Your Guide to Writing Good Emails

We’ve all experienced it. That mini-breakdown that comes two seconds after hitting the ‘send’ button on your email, when you've realised there’s a horrendous typo in the subject line, or, you’ve sent it to the wrong person, or, you’ve forgotten to attach that all-important file.

And so… in an effort to help you avoid the numerous email traps that are out there, and put your best foot forward to both current employers and prospective employers, I’ve taken a long hard look at my past e-mistakes and asked the Bright Network team for their advice and top e-blunder stories.

The end result is a fabulous list of e-etiquette dos and don’ts arranged according to the top part (i.e. addresses, subject line and attachments), middle (i.e. the bulk of the email) and bottom (i.e. signing off) of an email…


Do use a professional-sounding email address. If you can get them, addresses with your initials, first and/or last name are best. They’re professional, punchy, and identify you to the recipient as soon as they log in to their email inbox.

Do make sure you’ve included a subject line… and keep it simple. If you’re applying for an opportunity, then ‘Application for [insert opportunity here]’ is all you need.

Do check your attachments – have you attached what you wanted to attach, and are they the right documents?

Do check that you’re sending it to the right people, and that you haven’t Cc’d in anyone inappropriate. A good tip is to enter the recipient/s email address last.

Do start off right. If you’re making an application, ‘To whom it may concern’ is probably too formal, and ‘Hi’ too informal. If you’re looking to make an impression, you really need to address the recipient directly. Start your conversation with ‘Hello, I’m in the process of applying for X job and wondered who I should address my cover letter to?’

Do check your spelling, and make sure ‘auto-correct’ hasn’t changed any of your choice words.

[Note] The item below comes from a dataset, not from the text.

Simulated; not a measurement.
{"series": "Co on C's site in 4H-SiC, at each charge, as a scatterer of heat", "what_changes": "the charge", "about": "These values are gathered from the members' own records, and the series may have further members that aren't given here. A pair of members is compared in the methods that have both. The methods disagree on it if two put it in opposite orders, each by more than any stated margin, and it's otherwise too close to tell if one is within that margin. Signs are counted likewise. A percentage is null where the mean size is within the margin. Agreement between methods doesn't show that they're right.", "quantities": [{"quantity": "the thermal resistivity that 1e20 defects per cm³ add at 300 K, in m K/kW", "methods_and_checks": ["Each value is from VASP's force constants in that method, our T-matrix for one defect, and phono3py's Boltzmann equation. HSE06 and PBEsol take part of their force constants from r²SCAN, so the three aren't independent. Scattering by free carriers is left out, and for dopants that give them the measured added resistivity is typically four times r²SCAN's. For other impurities r²SCAN's is typically off by a factor of 1.6, either way. Both missed our pass mark of 1.5. Defects nearly always lower the conductivity, so the tally of signs says little here."], "members": [{"member": "a charge of +1", "note": "It's rough in PBEsol, for a reason that its own record gives. It's at 2a (0, 0, 0.1874). In r²SCAN the guest has moved 1.2 Å off the site of the C that it replaces, so it isn't a plain substitution, and is more like an interstitial beside a vacancy.", "r²SCAN": 5.11, "HSE06": 5.31, "PBEsol": 6.1}, {"member": "a charge of −1", "note": "It's at 2a (0, 0, 0.1874). In r²SCAN the guest has moved 1.6 Å off the site of the C that it replaces, so it isn't a plain substitution, and is more like an interstitial beside a vacancy.", "r²SCAN": 4.47, "HSE06": 4.37, "PBEsol": 5.26}], "agreement": {"all methods": {"on_each_member's_sign": {"agree": 2, "disagree": 0}, "on_each_pair's_order": {"agree": 1, "disagree": 0}}, "HSE06 against r²SCAN": {"on_each_member's_sign": {"agree": 2, "disagree": 0}, "on_each_pair's_order": {"agree": 1, "disagree": 0}, "mean_difference": 0.05, "mean_absolute_difference_as_percent_of_the_mean_size": 3.1, "mean_absolute_difference_in_changes_between_members_as_percent_of_their_mean_size": 46.9}, "PBEsol against r²SCAN": {"on_each_member's_sign": {"agree": 2, "disagree": 0}, "on_each_pair's_order": {"agree": 1, "disagree": 0}, "mean_difference": 0.89, "mean_absolute_difference_as_percent_of_the_mean_size": 18.6, "mean_absolute_difference_in_changes_between_members_as_percent_of_their_mean_size": 31.2}}}, {"quantity": "the fall in the conductivity, as a mean over directions, at 300 K with 1e20 defects per cm³, in per cent", "methods_and_checks": ["Each value is from VASP's force constants in that method, our T-matrix for one defect, and phono3py's Boltzmann equation. HSE06 and PBEsol take part of their force constants from r²SCAN, so the three aren't independent. Scattering by free carriers is left out, and for dopants that give them the measured added resistivity is typically four times r²SCAN's. For other impurities r²SCAN's is typically off by a factor of 1.6, either way. Both missed our pass mark of 1.5. Defects nearly always lower the conductivity, so the tally of signs says little here."], "members": [{"member": "a charge of +1", "note": "It's rough in PBEsol, for a reason that its own record gives. It's at 2a (0, 0, 0.1874). In r²SCAN the guest has moved 1.2 Å off the site of the C that it replaces, so it isn't a plain substitution, and is more like an interstitial beside a vacancy.", "r²SCAN": 68.6, "HSE06": 71.5, "PBEsol": 72.2}, {"member": "a charge of −1", "note": "It's at 2a (0, 0, 0.1874). In r²SCAN the guest has moved 1.6 Å off the site of the C that it replaces, so it isn't a plain substitution, and is more like an interstitial beside a vacancy.", "r²SCAN": 65.7, "HSE06": 67.4, "PBEsol": 69.1}], "agreement": {"margin": 1.0, "all methods": {"on_each_member's_sign": {"agree": 2, "disagree": 0}, "on_each_pair's_order": {"agree": 1, "disagree": 0}}, "HSE06 against r²SCAN": {"on_each_member's_sign": {"agree": 2, "disagree": 0}, "on_each_pair's_order": {"agree": 1, "disagree": 0}, "mean_difference": 2.3, "mean_absolute_difference_as_percent_of_the_mean_size": 3.4, "mean_absolute_difference_in_changes_between_members_as_percent_of_their_mean_size": 41.4}, "PBEsol against r²SCAN": {"on_each_member's_sign": {"agree": 2, "disagree": 0}, "on_each_pair's_order": {"agree": 1, "disagree": 0}, "mean_difference": 3.5, "mean_absolute_difference_as_percent_of_the_mean_size": 5.2, "mean_absolute_difference_in_changes_between_members_as_percent_of_their_mean_size": 6.9}}}, {"quantity": "the guest's mean stiffness against being moved alone, as a change in per cent from that of the atom that it replaces", "methods_and_checks": ["Each value is from VASP's force constants in that method, our T-matrix for one defect, and phono3py's Boltzmann equation. HSE06 and PBEsol take part of their force constants from r²SCAN, so the three aren't independent. Scattering by free carriers is left out, and for dopants that give them the measured added resistivity is typically four times r²SCAN's. For other impurities r²SCAN's is typically off by a factor of 1.6, either way. Both missed our pass mark of 1.5."], "members": [{"member": "a charge of +1", "note": "It's rough in PBEsol, for a reason that its own record gives. It's at 2a (0, 0, 0.1874). In r²SCAN the guest has moved 1.2 Å off the site of the C that it replaces, so it isn't a plain substitution, and is more like an interstitial beside a vacancy.", "r²SCAN": -25.0, "HSE06": -27.0, "PBEsol": -27.0}, {"member": "a charge of −1", "note": "It's at 2a (0, 0, 0.1874). In r²SCAN the guest has moved 1.6 Å off the site of the C that it replaces, so it isn't a plain substitution, and is more like an interstitial beside a vacancy.", "r²SCAN": -11.0, "HSE06": -10.0, "PBEsol": -12.0}], "agreement": {"margin": 2.0, "all methods": {"on_each_member's_sign": {"agree": 2, "disagree": 0}, "on_each_pair's_order": {"agree": 1, "disagree": 0}}, "HSE06 against r²SCAN": {"on_each_member's_sign": {"agree": 2, "disagree": 0}, "on_each_pair's_order": {"agree": 1, "disagree": 0}, "mean_difference": -0.5, "mean_absolute_difference_as_percent_of_the_mean_size": 8.3, "mean_absolute_difference_in_changes_between_members_as_percent_of_their_mean_size": 21.4}, "PBEsol against r²SCAN": {"on_each_member's_sign": {"agree": 2, "disagree": 0}, "on_each_pair's_order": {"agree": 1, "disagree": 0}, "mean_difference": -1.5, "mean_absolute_difference_as_percent_of_the_mean_size": 8.3, "mean_absolute_difference_in_changes_between_members_as_percent_of_their_mean_size": 7.1}}}]}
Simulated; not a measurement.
{"formula": "ZrRh4Zn3", "space_group": "P4/mmm", "property": "optical response and colour of a metal", "method": {"name": "r²SCAN", "program": "dft", "known_error": "In our tests on 21 metals, its reflectance near 633 nm missed the measured one by 4 percentage points in the median, but by 19 to 28 in copper, TiN and AuAl₂, and in an earlier test by 38 in VN."}, "notes": ["The spectrum is that of independent particles, without local fields or spin–orbit coupling. The free electrons' damping isn't calculated, but taken as 0.1 eV. The transitions between bands are smeared by 0.1 eV, and their lifetimes, which would smooth peaks and dips, are left out.", "A reflectance is a flat surface's at normal incidence, and the colour is that of its mirror reflection in daylight. They and ε are means over polarisations. The film is free-standing and has that mean ε, and the sunlight is AM1.5G. The sphere is far smaller than the wavelength, and a value for a range is a mean over photon energy. The dip is the lowest clear local minimum from 390 to 750 nm, and its place is only rough.", "The lowest plasmon is taken as the first energy at which ε₁ rises through zero with an ε₂ under 2, or under 5 if that zero is sharp. The strongest peak of energy loss can lie far higher. Over 8 eV ε₁ often grazes zero, so the plasmon can be many eV wide, and another zero could have counted. Its energy hasn't been tested against measurement."], "values": {"unscreened_plasma_energy_of_free_electrons_eV": 4.48, "least_unscreened_plasma_energy_over_polarisations_eV": 4.35, "polarisation_of_plasmon_and_onset": "none, as they are those of the mean ε", "lowest_plasmon_eV": 13.68, "interband_onset_eV": null, "reflectance_percent": {"450 nm": 53, "550 nm": 54, "633 nm": 50, "650 nm": 50}, "permittivity_at_633_nm": {"ε1": 7.5, "ε2": 21}, "dip_in_reflectance": {"wavelength_nm": 490, "reflectance_percent": 50}, "interband_ε2": {"0.5 eV": 31, "0.75 eV": 32, "1 eV": 25, "1.25 eV": 22, "1.5 eV": 21, "2 eV": 21, "3 eV": 18, "5 eV": 9.1}, "colour_CIELAB": {"L*": 78, "a*": -1, "b*": 0, "C*": 1}, "sunlight_absorbed_by_an_opaque_piece_percent": 45, "daylight_through_a_10_nm_film_percent": 21, "width_of_hyperbolic_range_eV": 0.0, "absorption_of_a_small_sphere_in_water_um2_per_um3": {"400 to 700 nm": 12, "700 to 1350 nm": 5.7}, "mean_interband_ε2_from_800_to_2500_nm": 25}, "structure": {"cell": {"a": 4.313, "c": 6.137}, "sites": [["Zr", "1a", 0, 0, 0], ["Rh", "4i", 0, 0.5, 0.2619], ["Zn", "1b", 0, 0, 0.5], ["Zn", "1c", 0.5, 0.5, 0], ["Zn", "1d", 0.5, 0.5, 0.5]], "relaxed_in": "r²SCAN", "starting_structure": "a calculated one from the Open Quantum Materials Database"}, "ground_state": {"method": "r²SCAN", "program": "dft", "energy_above_hull_meV_per_atom": 0, "magnetic_order": "none"}, "notes_on_the_results": {"notes": ["The free electrons' plasma energy is 4.48 eV (4.5 across c and 4.4 along c). The mean ε₁ first rises through zero at 1.12 eV, but with an ε₂ of 23 that is too damped to count as a plasmon. The lowest zero that is sharp, or has little loss, is the plasmon at 13.68 eV.", "The mean ε₂ of the transitions between bands is already over 1 at 0.3 eV, the lowest energy that is looked at, so no onset is given. A clear window, in which it stays under 1 just above the plasmon, is looked for only where the plasmon lies under 5 eV.", "At 633 nm, depending on the polarisation, it reflects 52% across c and 47% along c, a contrast of 4 points by the unrounded values.", "The absorption of a small sphere of it in water has no strong, clear peak between 0.5 and 5 eV, but rises to 55 μm² per μm³ by 5 eV. The sphere's plasmon needs ε₁ near −3.5 and a small ε₂.", "From 2.69 eV to 3.06 eV, ε₁ is negative for one polarisation and positive for another, and that is the widest of several such stretches. But to count as hyperbolic it has to be larger in size than ε₂ in both, and no such range is 0.05 eV wide. Within that stretch it comes nearest at 2.79 eV, where ε is 3.2 + 18i across c and −4.6 + 25i along c."]}, "run_times": {"this_property": ["r²SCAN single point with independent-particle optics (8 atoms, 490 k-points, 245-point k-mesh for the optics, 120 bands, k·p interpolation between the k-points): 60 s on 4 vCPUs (AMD EPYC)."]}}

Do be precise. If you’re emailing in regards to a job you’ve seen advertised somewhere, tell the employer where. Or, even better, if you’ve got a mutual friend or colleague, highlight the link. It shows you’re serious about that specific opportunity. There’s nothing worse than a generic shout-out, and people are much more likely to respond if there’s a connection there.

Do keep it brief, and remember to write a short introduction if the person you’re contacting hasn’t met or heard of you before. Beware also of overusing emails. Often a quick chat with someone will beat multiple email exchanges and you’ll get the answer you want straight away.

Do make sure you’ve mastered the right tone in your email. If you can strike a balance between friendly and professional then you’re well on your way to email greatness.


Don’t talk about your personal life in work emails. Under most employment contracts, your employer legally owns the emails you send – and can read them at any time without permission. Some large firms regularly scan emails for key words such as ‘cocktails’, ‘party’, ‘drinks’, ‘night out’ etc… so they know if you’re burning the candle at both ends. Equally refrain from sending overly friendly emails to your work colleagues during your probation period. They might form the wrong impression of you…

Don’t over-use exclamation points (1 should be your maximum – and only then when it’s really needed) and avoid using emoticons (J), slang (mate, laterz, amazeballs) and shortened words (4u, gr8, brb, g2g, k) at all costs.

Don’t sound like you’ve swallowed a thesaurus. If you’re using big words simply to impress… chances are they’ll have the opposite effect.

Don’t use a strange font. Keep it simple – easy to read, normal size, black and white. We suggest Verdana or Calibri.

And finally... the bottom

Do be careful how you sign off. One of the Bright Network team once put an ‘x’ at the end of her email… which she then sent to her boss and head of Corporate Affairs at a National newspaper. Let’s just say it didn’t go down too well… To be safe, stick with ‘Best’ if you know the recipient and ‘Yours Sincerely’ if you don’t.